If the value of $\lim_{n \to \infty} \frac{1}{n} \sum_{k=1}^n (\lfloor \frac{2n}{k} \rfloor - 2\lfloor \frac{n}{k}\rfloor)$ can be expressed as $(\log a - b)$ where a and b are positive integers, then $\frac{(a+b)}{4}$ is (where [.] denotes greatest integer function)

• A. 5/4
• B. 3/2
• C. 7/4
• D. 1

Answer 1

Answer: (A)

5/4

Answer 2

The limit can be interpreted as a Riemann sum for the integral $\int_0^1 f(x) dx$, where $f(x) = \lfloor \frac{2}{x} \rfloor - 2\lfloor \frac{1}{x} \rfloor$. The term $\lfloor 2y \rfloor - 2\lfloor y \rfloor$ is $1$ if $\{y\} \ge 0.5$ and $0$ otherwise.
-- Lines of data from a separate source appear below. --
{"compound": "VClF2", "space_group": "C2/m, #12", "method": "r2SCAN+U+rVV10", "bulk modulus [GPa]": 38}
{"compound": "Ta2CoNi4", "space_group": "C2/m", "method": "DFT-PBEsol", "density [g/cm³]": 12.78, "energy above competing phases [meV/atom]": 32, "states at Fermi level [per eV per atom]": 0.45}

According to DFT-PBEsol, tetragonal Mg₂Ru₂Y (I4/mmm) has a bulk modulus of 87 GPa.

amorphous InGaZnO4 (cooled at 270 K/ps), O atom (bonded to 2 In and 1 Ga; 3.17 Å from the defect) at an O vacancy holding one H (charge +1; as H on metal; the missing O was bonded to 2 In and 2 Zn; nearest metals In at 1.9 Å, In at 2.4 Å, Zn at 2.8 Å, Zn at 2.8 Å and Zn at 3.0 Å) by HSE06 on r2SCAN geometries (remark: such values missed their lab check; a learned potential made the glass) -> oxygen-17 quadrupolar coupling C_Q 6.22 MHz
α-cristobalite SiO2(101) with 4.9 single silanols per nm², reaction O-H* + MoOCl4 → O-MoCl4(OH)* (addition across a double bond), 1.63 nm² cell by r2SCAN+rVV10 -> zero-point energy correction to the activation energy from the adsorbed state -0.02 eV, zero-point vibrational contribution to the energy of the activated complex, relative to the separated reactants 0.01 eV, zero-point energy correction to the adsorption energy before reaction 0.03 eV, ZPE contribution to the overall reaction energy, from the separated reactants to the product 0.01 eV
pristine Ru(0001), reaction Hf(NEtMe)4 → C12H31HfN4* + H* (by C-H scission; Hf(NEtMe)4 = tetrakis(ethylmethylamido)hafnium) at a full inhibitor layer of acetic acid (bound by AcOH → C2H3O2* + ½ H2; 7.6 per nm²), less one molecule per cell,, 1.57 nm² slab cell, gas phase at 10 Pa by transition-state theory on r2SCAN+rVV10 (remark: not checked against measurements; with estimated vibrations) -> kB T² d ln k/dT for the reaction from the adsorbed state at 250 °C 0.84 eV, log10 of the attempt frequency for reaction from the adsorbed state in s⁻¹ at 250 °C 9.7, log10 of the rate constant from the adsorbed state in s⁻¹ at 250 °C 1.6, log10 of the back-reaction rate constant in s⁻¹ at 250 °C 12.0, log10 of the reaction probability at 250 °C -12.8
monoclinic HfO2, interstitial H, charge 0, spin 1/2, about C1 symmetry, nucleus: O with 4 Hf at 2.12 to 2.25 Å and 1 H at 2.20 Å, 2.2 Å from the atom with the most spin by DD-PBE0 on HSE06 geometries (remark: this charge is never the stable one) -> isotropic ¹⁷O hyperfine constant A_iso -31.0 MHz, ¹⁷O axial hyperfine parameter b with A∥ = a + 2b -8.13 MHz, ¹⁷O quadrupole coupling constant -0.71 MHz, Voronoi atomic spin population ρ 0.048 electrons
Computed values

Q: What does SevenNet-0 (machine-learned potential) give for ordered K0.5Li0.5TaO3 (C2) (-1% biaxial strain in the (010) plane)?
A: The volume per atom is 14.0 Å³/atom.

Q: What does MACE-MPA-0 (machine-learned potential) give for Ge2BiSb3Te8 (Pm)?
A: The volume per atom is 30.9 Å³/atom.

Task: estimate the DFT (PBE) result for Ge.
Answer: volume per atom 23.9 Å³/atom
As measured, it has a volume of 22.64 Å³/atom (298 K, diffraction).

Q: What does DFT (PBEsol) give for CdMnSe2 (R-3m)?
A: The volume per atom is 21.1 Å³/atom.

Q: What does DFT (r2SCAN) give for BiRuO3 (R3c) (+3% biaxial strain in the (0001) plane)?
A: The volume per atom is 12.4 Å³/atom.

Task: estimate the rigid-ion Morse (force field) result for Ba2SrTi3O9 (P3m1) (+2% uniaxial strain along [1-100]) (remark: doubtful).
Answer: volume per atom 12.7 Å³/atom

Q: What does MACE-MPA-0 (machine-learned potential) give for ordered In0.875Ga0.125As (Pm) (-1.5% biaxial strain in the (001) plane)?
A: The volume per atom is 28.4 Å³/atom.

Q: What does SevenNet-0 (machine-learned potential) give for Mo3CrN4 (P-6m2) (+1.6% biaxial strain in the (0001) plane)?
A: The volume per atom is 10.2 Å³/atom.

Task: estimate the PET-OMAD-S+D3(BJ) (machine-learned potential) result for KScHf2O6 (Amm2) (at 10 GPa).
Answer: volume per atom 12.6 Å³/atom

Q: What does DFT (PBE) give for hcp Tl (-1% biaxial strain in the (0001) plane) (remark: doubtful: the k-mesh, or the interpolation on it, may be too coarse)?
A: The volume per atom is 31.1 Å³/atom.
In experiments on unstrained Tl (P63/mmc), the volume is 28.57 Å³/atom (297 K, diffraction).

Q: What does Tersoff (force field) give for ordered Si0.5Ge0.5 (R-3m) (+1.5% uniaxial strain along [0001])?
A: The volume per atom is 21.5 Å³/atom.

Q: What does DFT (PBE) give for ordered GeS0.375Se0.25Te0.375 (C2/m) (at 3 GPa)?
A: The volume per atom is 22.1 Å³/atom.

| formula | space group | theory | formation energy [eV per atom] |
|---|---|---|---|
| TiTa2WP4 | Pmm2 | r²SCAN | -0.93 |
| Ta₃Sc₂C₅ | C2/m | r²SCAN | -0.84 |
| WPd3 | P63/mmc | r²SCAN | 0.06 |
| CdAlBS4 | I-4 | r²SCAN+rVV10 | -0.84 |
| ScSiTe | P3̄m1 | r²SCAN+rVV10 | -0.77 |
| V₄AlCe₂LiO₁₆ | C2/m | HSE06 | -2.71 |
| Co₃Mn₄ | R3̄ | r²SCAN | -0.16 |
| Ga₅Li₃N₆ | Cm | HSE06 | -0.51 |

| Compound | Theory | Remark | Result |
|---|---|---|---|
| a-ZrO2–MoTl interface | r²SCAN | a learned potential made the glass | vacuum work function of the electrode cleaved from the insulator 3.805 eV; unrelaxed interfacial separation energy per unit area 0.607 J/m2 |
| a-Al2O3–crystalline Ta3HfC4 interface, with 7 O/nm² at the interface | r²SCAN | a learned potential made the glass | vacuum work function of the electrode cleaved from the insulator 4.896 eV |
| crystalline NbRe on amorphous ZrO2 with 2 O/nm² between them | r²SCAN | a learned potential made the glass | vacuum work function of the electrode cleaved from the insulator 4.676 eV; unrelaxed interfacial separation energy per unit area 3.026 J/m2 |
| a-Al2O3–Sr3Ir interface | r²SCAN | a learned potential made the glass | vacuum work function of the electrode cleaved from the insulator 2.527 eV |
| a-Al2O3–crystalline Ti3AlN4 interface, with 2 O/nm² at the interface | r²SCAN | a learned potential made the glass | vacuum work function of the electrode cleaved from the insulator 4.584 eV; unrelaxed interfacial separation energy per unit area 3.143 J/m2 |
| a-ZrO2–crystalline Sc3Zr interface, with 4.5 O/nm² at the interface | r²SCAN | a learned potential made the glass | vacuum work function of the electrode cleaved from the insulator 3.330 eV; unrelaxed interfacial separation energy per unit area 4.370 J/m2 |
| RuSr on amorphous Al2O3 | r²SCAN | a learned potential made the glass | vacuum work function of the electrode cleaved from the insulator 2.557 eV; unrelaxed interfacial separation energy per unit area 1.955 J/m2 |
| a-HfSiO4–crystalline Zr3Ti interface, with 4.5 O/nm² at the interface | r²SCAN | a learned potential made the glass | vacuum work function of the electrode cleaved from the insulator 3.486 eV; unrelaxed interfacial separation energy per unit area 2.637 J/m2 |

Simulation summary

ωB97X-D3(BJ) gives gaseous AlHEt2⁺ (doublet, cation of: diethylhydridoaluminium) a lowest Hirshfeld spin population on one ethyl ligand of 0.08 and a highest Hirshfeld spin population on one ethyl ligand of 0.76.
DFT results

BEEF-vdW gives Sr<sub>3</sub>Ca<sub>3</sub>Zn<sub>2</sub> in Pmmm (periodic 1/1 multilayer) (remark: doubtful: it includes the strain energy of another functional's geometry) an enthalpy of formation of -0.11 eV/atom.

Simulation summary

corundum (Al2O3), point defect Pb(Al), q = +1 by r²SCAN (remark: such values missed their lab check, which had only other elements) → Al 2p core-electron binding energy shift ΔCEBE referenced to defect-free bulk (initial-state model, mean of 4 atoms at a distance of 2.9 Å from the defect centre) 0.52 eV, Al 2p core-electron binding energy shift ΔCEBE referenced to defect-free bulk (initial-state model, mean of 2 atoms at a distance of 3.2 Å from the defect centre) 0.37 eV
Simulation summary

With r²SCAN+SOC, we obtain for AgSbTeO6 (P-31c) (remark: The undoped crystal's own electrons and holes change the coefficient by 10 μV/K or more up to 10¹⁸ per cm³ at 600 K and up to 10²⁰ at 900 K, and the second set's often at heavier doping and lower temperature too. Those values, of which some even have their sign reversed, hang on the gap, and on giving electrons and holes the same relaxation time. r2SCAN usually makes a gap too narrow. HSE06 gives these bands a gap of 1.85 eV) an undoped thermopower S at 600 K with relaxation time inversely proportional to the DOS of -498 uV/K and an undoped thermopower S at 900 K with relaxation time inversely proportional to the DOS of -323 uV/K.

With DFT (r2SCAN), we obtain for anti-CdI2-type Ta$_2$C (T/K = 600) a median mean free path (MFP) of heat-conducting phonons of 140 nm, a median group velocity v$_g$ of the heat carriers of 2.1 km/s and a median phonon scattering time for heat-carrying modes of 46 ps.

Calculations on GeS (P6$_3$mc, no. 186) (T/K = 600) with r²SCAN+rVV10 yield a median phonon group velocity (heat-carrying modes, κ$_{max}$ direction) of 2.0 km/s and a median phonon scattering time for heat-carrying modes in the direction of best heat conduction of 2.2 ps.

Calculations on electrons as charge carriers in Ba$_4$Se$_3$S (R-3m, no. 166) with HSE06+SOC yield a Seebeck coefficient α for a doping density of 1e+18/cm³ at 600 K of -584 uV/K, a Seebeck coefficient α for a doping density of 1e+19/cm³ at 600 K of -387 uV/K, a Seebeck coefficient α for a doping density of 1e+20/cm³ at 600 K of -198 uV/K and a Seebeck coefficient α for a doping density of 1e+21/cm³ at 600 K of -53 uV/K.

Calculations on Hf$_6$Al$_6$N (Fd-3m, no. 227) with DFT (r2SCAN) yield an average linear thermal expansion coefficient at 1000 K of 8.6 ppm/°C and an average linear thermal expansion coefficient at 1300 K of 8.6 ppm/°C.

Calculations on defect chalcopyrite CdIn2Te4 (I-4) with r²SCAN+rVV10 yield a mean on-site interatomic force constant (IFC) for Cd of 75 N/m, a mean on-site interatomic force constant (IFC) for In of 114 N/m and a mean on-site interatomic force constant (IFC) for Te of 98 N/m.

Calculations on SrO$_2$ (I4/mmm, no. 139) with DFT (r2SCAN) yield an average Sr vibrational frequency ω$_{av}$ of 138 cm⁻¹ and an average O vibrational frequency ω$_{av}$ of 323 cm⁻¹.

With DFT (r2SCAN), we obtain for Ba$_3$B$_2$N$_4$ (P2$_1$2$_1$2$_1$, no. 19) (remark: without LO-TO splitting) a highest Γ-point phonon frequency of 1742 cm⁻¹.

With DFT (r2SCAN), we obtain for Ca$_4$IrO$_6$ (R-3c, no. 167) a vibrational contribution to the free energy at 50 K of 57 meV per atom, a vibrational contribution to the free energy at 100 K of 55 meV per atom, a vibrational contribution to the free energy at 200 K of 46 meV per atom, a vibrational contribution to the free energy at 298 K of 28 meV per atom, a vibrational contribution to the free energy at 600 K of -64 meV per atom and a vibrational contribution to the free energy at 1000 K of -244 meV per atom.

Calculations on Ag$_3$CrF$_8$ (C222, no. 21) with r²SCAN+U (remark: has imaginary modes; may be too low, without LO-TO splitting) yield a max. phonon frequency of 566 cm⁻¹.

With r²SCAN and HSE06, we obtain for NbCu$_2$NdSr$_2$O$_8$ (I4/mcm, no. 140) (remark: has imaginary modes) an ε$_∞$ of 4.78, a RI of 2.19, a birefringence Δn of 0.150, a below-gap reflectance of 0.139, a high-frequency polarizability α$_∞$ of 23.5 Å³ per formula unit and a maximum polar LO phonon wavenumber of 760 cm⁻¹.

With DFT-PBEsol, we obtain for Ni8Ir (I4/mmm) an electrical resistivity at 300 K of 5.7 μΩ-cm.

[LAK] GdVO4 (I41/amd), +1% biaxial strain in the (110) plane: mean electron effective mass = 1.15 electron masses
[PBE] NaLaHf2O6 (P4/mmm, #123) (remark: doubtful): mean electron effective mass = 1.29 electron masses
[r2SCAN] Li2SbNbO6 (R-3, #148): mean electron effective mass = 0.76 electron masses
[PBE+U] Pb2SnTiO6 (Amm2, #38): mean electron effective mass = 0.51 electron masses
[LDA] Cs3TaO8 (I-42m, #121), -1.5% biaxial strain in the (110) plane: mean electron effective mass = 1.17 electron masses
[r2SCAN] Al2PSb (P3m1, #156), -1.5% uniaxial strain along [11-20], other dimensions held: mean electron effective mass = 0.19 electron masses
[PBE] Sn2GeSiO8 (I-4, #82): mean electron effective mass = 0.19 electron masses
[mBJ] Zn2SiGeN4 (Pc, #7): mean electron effective mass = 0.31 electron masses
[PBEsol] Li2Co3TaO8 (R-3m), +2% uniaxial strain along [0001], other dimensions held: mean electron effective mass = 1.49 electron masses
[PBE] BaSrScTaO6 (P4/nmm, #129): mean electron effective mass = 0.55 electron masses
[PW91] YGa2Al3N6 (P3m1, #156): mean electron effective mass = 0.23 electron masses
[PBEsol] In2Ga3P5 (R3m, #160), -2.25% biaxial strain in the (0001) plane: mean electron effective mass = 0.09 electron masses
[SCAN] Zn2Ge2AsP3 (C2, #5), at 6 GPa: mean electron effective mass = 0.36 electron masses
[PBEsol] CaSnHf2O6 (Amm2): mean electron effective mass = 0.77 electron masses
[r2SCAN] rutile NiF2 (P42/mnm, #136), -0.8% biaxial strain in the (001) plane: mean electron effective mass = 2.18 electron masses
[GFN1-xTB (tight binding)] W3S5Se, sheet, +0.75% uniaxial strain along a shortest lattice vector: mean electron effective mass = 0.40 electron masses
[PBE] Mg4ZnO5 (R-3m), -3% biaxial strain in the (10-10) plane: mean electron effective mass = 0.38 electron masses
[LDA] Bi3SbS3Te3 (R3m, #160), +2% uniaxial strain along [1-100], other dimensions held: mean electron effective mass = 0.32 electron masses
[r²SCAN+rVV10] Ga5AlP5As (Cm, #8), at 1 GPa (remark: doubtful): mean electron effective mass = 0.26 electron masses
[r2SCAN] AlPb2TaO6 (Pmm2), on the lattice of ScPb2TaO6 (remark: doubtful): mean electron effective mass = 0.51 electron masses
[PW91] Hf2ZrTiO8 (Cmm2, #35) (remark: doubtful): mean electron effective mass = 1.49 electron masses
[PBE+D3(BJ)] Ga3AlN4 (Pm), -1.5% biaxial strain in the (001) plane: mean electron effective mass = 0.21 electron masses
[r2SCAN] YScInN3 (P3m1), -2% uniaxial strain along [0001]: mean electron effective mass = 0.50 electron masses
[PBE] Pb3ZrHf2O9 (Cm, #8) (remark: doubtful): mean electron effective mass = 0.35 electron masses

Simulation summary

According to PET-MAD-S 1.6 (machine-learned potential), ordered KMg0.5Zn0.5F3 [Fm-3m, cubic] has a bulk modulus of 82 GPa. At the GGA-PBE level, cuprite (cuprous oxide) shows a bulk modulus of 112 GPa. In the lab, it shows a bulk modulus of 111.96 GPa (298 K, adiabatic). At the GGA-PBEsol level, In3PAsSb [P3m1, trigonal] shows a bulk modulus of 54 GPa. According to LDA, SnWO5 [Pmc21, orthorhombic] has a bulk modulus of 145 GPa. At the PET-OMat-S+D3(BJ) (machine-learned potential) level, ordered In0.75Ga0.25Se0.625S0.375 [Pm, monoclinic] shows a bulk modulus of 29 GPa. At the PET-OMat-S (machine-learned potential) level, Ir3TeSe5 [Cm, monoclinic] shows a bulk modulus of 90 GPa. At the PET-MAD-S 1.6 (machine-learned potential) level, Na8Tl2ClF7Br2 [Pm, monoclinic] shows a bulk modulus of 26 GPa. At the PET-OMAD-S (machine-learned potential) level, Nb6AsP5 [Imm2, orthorhombic] shows a bulk modulus of 174 GPa. At the rigid-ion Morse (force field) level, Sr2ZrSnO6 [C2/m, monoclinic] shows a bulk modulus of 156 GPa. According to GGA-PBEsol, HfTaC2 [P4/mmm, tetragonal] has a bulk modulus of 301 GPa. According to PET-OMAD-S (machine-learned potential), Au5CuSn6 [P-3m1] has a bulk modulus of 85 GPa. At the PET-MAD-S 1.6 (machine-learned potential) level, ZrGe2Si3N8 [Pm] shows a bulk modulus of 190 GPa. At the GGA-PBE level, iron palladium [R-3m, rhombohedral] shows a bulk modulus of 165 GPa. At the PET-OMat-S (machine-learned potential) level, HfMn3Fe3SiGe5 [P2, monoclinic] shows a bulk modulus of 136 GPa. According to GGA-PBEsol, AuCdSn2 [P-3m1, trigonal] has a bulk modulus of 63 GPa. At the MACE-MPA-0 (machine-learned potential) level, AgCuIn4 [I422, tetragonal] shows a bulk modulus of 54 GPa.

Calculated properties

When Ni$_2$Zr$_2$Mg (No. 127) is calculated with DFT (r2SCAN), the unscreened plasma energy of free electrons is 3.24 eV, the least unscreened plasma energy over polarisations is 2.86 eV, the lowest plasmon is 14.97 eV, the plasmonic quality −ε1/ε2 at 633 nm is 0.04, the sunlight absorbed by an opaque piece is 41 % and the daylight through a 10 nm film is 24 %.

When Y$_6$C$_2$TeS$_3$ (No. 12) is calculated with DFT (r2SCAN), the unscreened plasma energy of free electrons is 2.94 eV, the least unscreened plasma energy over polarisations is 2.16 eV, the lowest plasmon is 16.77 eV, the sunlight absorbed by an opaque piece is 67 %, the daylight through a 10 nm film is 59 % and the width of hyperbolic range is 0.23 eV.

When β-Ni$_3$Sb (No. 225) is calculated with DFT (r2SCAN), the unscreened plasma energy of free electrons is 6.48 eV, the lowest plasmon is 20.04 eV, the plasmonic quality −ε1/ε2 at 633 nm is 0.25, the sunlight absorbed by an opaque piece is 41 %, the daylight through a 10 nm film is 46 % and the mean interband ε2 from 800 to 2500 nm is 12.

When Ir$_2$TiSc (No. 123) is calculated with DFT (r2SCAN), the unscreened plasma energy of free electrons is 4.85 eV, the least unscreened plasma energy over polarisations is 3.57 eV, the lowest plasmon is 13.14 eV, the sunlight absorbed by an opaque piece is 44 %, the daylight through a 10 nm film is 18 % and the width of hyperbolic range is 0.00 eV.

We ran DFT (r2SCAN) on Al$_5$Ga$_7$ (No. 12) and found that its unscreened plasma energy of free electrons is 10.45 eV, its least unscreened plasma energy over polarisations is 10.12 eV, its lowest plasmon is 14.46 eV, its plasmonic quality −ε1/ε2 at 633 nm is 4.5, its sunlight absorbed by an opaque piece is 5 % and its daylight through a 10 nm film is 8 %.

When Ca$_3$Ge$_3$Si (No. 12) is calculated with DFT (r2SCAN), the unscreened plasma energy of free electrons is 2.33 eV, the least unscreened plasma energy over polarisations is 1.64 eV, the lowest plasmon is 13.97 eV, the sunlight absorbed by an opaque piece is 52 %, the daylight through a 10 nm film is 31 % and the width of hyperbolic range is 0.00 eV.

We ran DFT (r2SCAN) on Mn4Zn5 (I4/mmm) and found that its unscreened plasma energy of free electrons is 4.30 eV, its least unscreened plasma energy over polarisations is 3.85 eV, its lowest plasmon is 13.30 eV, its sunlight absorbed by an opaque piece is 42 %, its daylight through a 10 nm film is 21 % and its width of hyperbolic range is 0.00 eV.

When Fe8Ni (I4/mmm) is calculated with DFT (r2SCAN), the unscreened plasma energy of free electrons is 6.20 eV, the least unscreened plasma energy over polarisations is 6.05 eV, the lowest plasmon is 7.08 eV, the plasmonic quality −ε1/ε2 at 633 nm is 0.20, the sunlight absorbed by an opaque piece is 37 % and the daylight through a 10 nm film is 24 %.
compound & system & theory & remark & molecular ΔE$_{ads}$ (negative for binding) [eV] \\
\hline
OH-terminated amorphous SiO$_2$ (4.1 OH nm⁻²) & butanal adsorbed, A = 1.45 nm² per cell & HSE06-D3(BJ)//r2SCAN+rVV10 & not checked against measurements; one patch of a glass that a learned potential made; the slab has a lower form & -1.23 \\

Computed values

Q: What does PBE give for a (110)-oriented slab of CuY (about 7 Å thick, with Sc for the outermost Y)?
A: The mean distance to the nearest neighbour is 2.830 Å, the height between the outermost atoms is 4.473 Å and the distance from a replaced site to the nearest atom of the rest of the film is 2.833 Å.

Q: What does PBE give for the (001) alpha-molybdenum disilicide surface (11.7 Å film) (remark: doubtful: it includes the strain energy of another functional's geometry)?
A: The surface energy is 2.35 J/m².

Q: What does optB88-vdW give for a free-standing 2D crystal of SSeW (Cm, no. 8) (3 layers) (remark: doubtful)?
A: The ionization potential is 5.16 eV.

Q: What does LDA give for a free-standing 2D crystal of BiSb<sub>3</sub>Te<sub>6</sub> (Cm, no. 8) (1 layer)?
A: The theoretical band gap is 0.29 eV.
In experiments on bulk BiSb3Te6 (alloy, R-3m), the band gap is 0.17 eV (FTIR absorption edge).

r2SCAN gives Ca6RuO8 [Fm-3m, cubic] an electron DOS mass m_de of 16 m₀, an effective DOS N_c (T = 300 K) of 1.6e+21 cm^-3, a separation between the lowest conduction band and the next one of the same spin of 0.00 eV, a hole mass of 3.3 m₀, a density of states effective mass of holes of 4.3 m₀ and a valence-band effective DOS at room temperature of 2.2e+20 cm^-3.
r2SCAN+rVV10 predicts that K2Ag2ThS4 [C2/m, monoclinic] has an electron DOS mass m_de of 0.78 m₀, an effective DOS N_c (T = 300 K) of 1.7e+19 cm^-3, a splitting between the lowest and second-lowest conduction bands of 0.34 eV, a hole mass of 1.1 m₀, a density of states effective mass of holes of 2.2 m₀ and a valence-band effective DOS at room temperature of 8e+19 cm^-3.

| crystal | symmetry | case | method | result |
|---|---|---|---|---|
| SrTiSb2 | R-3m | - | r2SCAN meta-GGA | enthalpy of formation -0.81 eV per atom |
| Cu5Sn | F-43m | - | vdW-DF3-opt2 | N(E) within ~0.4 eV of EF 0.387 states/eV per atom |
| HfSnS3Se | P-1 | bromine substituting for selenium, 1 in 4 | r2SCAN+D3(BJ) | ΔE_sub -0.07 eV |
| Pd8Cu3 | C2/m | (100) surface, 8.3 Å film | DFT (PBEsol) | N(E) within ~0.2 eV of EF 1.386 states/eV per atom |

We ran r2SCAN meta-GGA on Zr2GaN in P63/mmc and found that its incompressibility is 156 GPa.

We ran r2SCAN meta-GGA on Y3Mg3IrCuAg in P-6 and found that its incompressibility is 67 GPa.

We ran r2SCAN meta-GGA on RhGa2Al in Cmcm and found that its incompressibility is 119 GPa.

We ran r2SCAN meta-GGA on ZrIr2Pt in P4/mmm and found that its incompressibility is 276 GPa.

When Y6AsP3S2 in C2/m is calculated with r2SCAN meta-GGA, the incompressibility is 91 GPa.

When Mg3IrZn8 in R3m is calculated with r2SCAN meta-GGA, the incompressibility is 99 GPa.

We ran r2SCAN meta-GGA on Ca3Ni3Si2 in Pnma and found that its incompressibility is 55 GPa.

When Y2ScSnC in P4/mmm is calculated with r2SCAN meta-GGA, the incompressibility is 92 GPa.

When SrMg6Au4 in P-6m2 is calculated with r2SCAN meta-GGA, the incompressibility is 65 GPa.

We ran r²SCAN+rVV10 on bismuth(III) azide in P-1 and found that its incompressibility is 26 GPa.

We ran r2SCAN meta-GGA on Fe3B2 in Immm and found that its incompressibility is 219 GPa.

We ran r2SCAN meta-GGA on Ti3Sn in Pm-3m and found that its incompressibility is 109 GPa.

Calculated properties

DFT-r2SCAN gives the (110) face of orthorhombic Y₂Ni₃Si₅ in Ibam, No. 72 (outermost layer half a layer of Y, subsurface Si and, on the other side, outermost layer half a layer of Y, subsurface 2 Si) a mean surface energy of 1.72 J/m² and a mean tensile surface stress averaged over directions of 1.4 N/m.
Calculations on orthorhombic PbRh₂SiY₂ in Imma with SCAN+rVV10 (remark: doubtful: it includes the strain energy of another functional's geometry) yield an energy of mixing from YRhSi and YRhPb in the P4/nmm structure of 54.04 meV/atom.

First-principles data

| compound | system | functional | remark | oxygen-17 quadrupolar coupling C_Q [MHz] |
|---|---|---|---|---|
| InGaZnO₄ (amorphous) | O atom (bonded to 1 In, 1 Ga and 1 Zn; 3.01 Å from the defect) at interstitial H (charge -1; as H on metal; nearest metals Ga at 1.7 Å, Zn at 1.7 Å, Ga at 3.0 Å, In at 3.3 Å and Ga at 3.4 Å) | HSE06 on r2SCAN geometries | such values missed their lab check; a learned potential made the glass; the structure isn't a minimum in HSE06; usually not the lowest form at this charge | 5.17 |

Thus, $f(x)=1$ when $\{\frac{1}{x}\} \ge 0.5$. This occurs for $x \in (\frac{1}{m+1}, \frac{1}{m+0.5}]$ for $m \ge 1$. The integral is $\sum_{m=1}^\infty (\frac{1}{m+0.5} - \frac{1}{m+1}) = 2\ln 2 - 1$. Comparing with $\log a - b$, we get $a=4, b=1$. Thus $\frac{a+b}{4} = \frac{4+1}{4} = \frac{5}{4}$.